I am not what people consider as a boyfriend material. I am not rich, handsome, cute or gay. My friends are so confident of my ability to put off every girl I meet that they never introduce me to any girl who is single. I am unable to come up with any reasonable explanation for their behaviour. After all, there is no way we will be ever going out.
It's not that I have given up. As a single guy I don't have a luxury to say 'I quit' only because my personality acts as a handicap. This has made me go out with girls who are so cool that no one in their friend circle will question their coolness quotient even if they are seen with a dork. These girls took an exception, spend some time with me and found that sticking with norms does have certain benefits.
My love life has made me cynical because it always moves in a cycle. We both meet through a common friend, then we meet without the common friend, then we realise that meeting with or without a common friend is a huge mistake and then we decide never to meet. The problem arises when one of us tell the common friend that he/she has suddenly started ignoring him/her.
During my teen years I used to tell the common friend that he needs to do something. The common friend always replied that she has already told him to tell me that nothing can be done. I used to take this as a sign that I out of a horrible relationship. Unfortunately, in my last relationship I was not the person who asked this question.
This has made me uncomfortable. It is far more easy to tell a friend that you don't like her than to tell her in person. I have tried doing it few times, succeeded once and realised that ignoring her calls are much better option. First you don't to have reconcile her and second she is always happy because she is one who is dumping you.
I told my last ex that that we both are no more together because she forced me to say so. Our relationship was like a perfect love story. We both went out until we realised that the only thing we had in common is common friends. This made me realise that if I wished her to be happy then I had to make her dump me. So after a big fight I stopped taking her calls.
Things went pretty smooth for fifteen days or so and then I bumped into her and her two friends in café coffee day. The sight of her alone was good enough to scare me but her accompanying friends made me wish to jump in the cup and disappear. The three straightway walked up to me and took seats. Talk about poor manners, they didn't even asked me whether the seats were occupied or not.
As they ordered coffee, my ex remembered that she had to make an urgent call. As soon as she left, one of her friend asked," What happened?" There were several ways to tell her that it was none of her business. However, she was a common friend. This meant she was going to play a big role in making my ex dump me. I told her that nothing had happened. The second friend asked," Then why are you doing this to her."

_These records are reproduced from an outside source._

Computed properties of AgAu7Sn8Sb8 (P1)

This crystal was derived from AuSnSb (Pbca; itself a constructed crystal) by replacing 12.5% of the Au by Ag in an ordered pattern.

How was it computed?
We optimised the atoms and lattice with plane-wave PBEsol in VASP. For comparison we relaxed it with the machine-learned potential PET-MAD-S 1.6.

Computing times, on virtual CPUs of a shared Intel Xeon server
Method | k-points | One run
PBEsol (VASP) | 5×5×2 | 3.4 min on 12 CPUs
r2SCAN (VASP) | 5×5×2 | 3.5 min on 16 CPUs
PET-MAD-S 1.6 | n/a | under 1 s on 1 CPU
One run is the wall time to compute the 24-atom cell from scratch, at fixed geometry with those k-points, plus any analysis of its bands, orbitals and charges, which differs between methods.

In a related crystal, the density of states within 0.4 eV of E_F still moved on a denser k-mesh. The density of states is a broadened average over interpolated bands, and can be 20% or more from the value at the Fermi level itself.

Where are the atoms?
The crystal is triclinic (P1). Its primitive cell in POSCAR format:
AgAu7Sn8Sb8
1.0
6.6784 0.0061 0.0022
0.0062 6.7558 -0.0019
0.0042 -0.0037 13.1656
Sn Sb Ag Au
8 8 1 7
Direct
0.1422 0.1818 0.9327
0.8589 0.8188 0.0688
0.362 0.8139 0.4317
0.6395 0.1835 0.5675
0.6385 0.318 0.0663
0.3622 0.6836 0.9322
0.8631 0.6849 0.5692
0.1351 0.3119 0.4307
0.1229 0.5619 0.1828
0.8799 0.4414 0.8192
0.3775 0.4434 0.6803
0.6233 0.5548 0.3177
0.6227 0.9422 0.8184
0.3766 0.0597 0.181
0.8734 0.0522 0.3177
0.1239 0.9437 0.6825
0.0038 0.1872 0.1307
0.9963 0.8169 0.8711
0.4968 0.8184 0.6291
0.5025 0.1806 0.3709
0.5045 0.3187 0.8688
0.4951 0.6838 0.1295
0.9955 0.6806 0.3722
0.0039 0.3179 0.6291

What is known of its stability?
At 0 K, PET-MAD-S 1.6 finds no imaginary vibration at the zone centre.

What does the calculation predict?
Property | PBEsol | PET-MAD-S 1.6
Formation energy (eV/atom) | −0.135 | −0.070
Volume per atom (Å³) | 24.75 | 25.45
Bulk modulus (GPa) | n/a | 78
Density of states within 0.4 eV of E_F (states/eV per atom) | 0.32 | n/a

It has no band gap in PBEsol.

I asked her back," What do you mean?" She replied that she knew everything. I told her that she does not know everything because she has heard only one side of the story. Before anyone of them could say anything, my ex came back. There was silence. The silence continued until we finished our coffee, paid bill and went into the parking.
As I took out my bike, my ex whispered to me," I don't care about you because you don't deserve me. You will be never find anyone like me ever." This is the worst things one can say at a break up. There were a thousand ways to tell her that she was not Britney Spears but all I could tell her was," This is exactly what I wish. I am not breaking up with you because I like you. I am breaking up with you because I don't like you."
This was terribly reply and I still regret it. However, when someone tells you in person and not through a common friend that she does not like you then you have every right to tell her the same.
To sum up
Break ups hurt but they are not terrible. They save you from spending time with a terrible person who hurts you.